From Wilderness at Sinai (#643) by Rabbi Avigdor Miller
Q: We know what’s right and wrong. Why do we need a chacham (sage) to teach us?
A: The answer is we don’t know. All you know in general you shouldn’t do it. The chacham will teach you the genus, how shameful it is what a harm that you do to yourself and that’s what the Mishlei is explaining constantly. The Sages say, what is Mishlei? What is mussar?,It’s learning how shameful it is to do wrong things.
Let’s say a man is a kaasan, an angry man. He thinks it’s wrong to be angry, it’s a sin to be angry, but he feels it shows a certain strength of character, and it’s some sort of an enjoyment. It is an expression of his will, it’s masculine to be angry. That man should know he’s very far away from being a baal teshuva (penitent person) on the middah (quality) of kaas.

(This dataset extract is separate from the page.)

According to ML-r²SCAN, amorphous In55Pt40Zn5 oxide (remark: a learned potential made the glass) has a static dielectric constant of 15.4. At the ML-DD-RSH-CAM level, the point defect Pd_{Y} in YAgTe2 (P-42_1m, #113) (remark: further charges may be stable) shows a (+/0) thermodynamic transition level above the valence band edge of 0.01 eV. According to ML-r2SCAN with HSE06 band edges, a TiGe2/ZnO(000-1) Schottky junction (remark: this method failed a lab check) has a Schottky barrier Φ_n of 0.36 eV. At the ML-r2SCAN+rVV10 level, Tl2FBr2Cl2 (Pmm2, #25) shows a predicted band gap of 0.67 eV.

He has to learn that anger is such a shameful thing that suppose he was walking in the street or he was in his office, or even his home and suddenly his pants fell down, whenever he recalls that episode, years later, his face flames with embarrassment. Now it wasn’t a sin, his belt burst and his pants fell down; it wasn’t his fault. But still whenever he recalls that, he’s terribly embarrassed. That’s how a man should think about his sin. He should learn how wrong it is, how shameful it is, and that's a baal teshuva.
And therefore that’s one of the requirements of teshuva, to lose any interest in the thing, to such an extent that when he thinks about it now, his heart hurts him that he ever did it.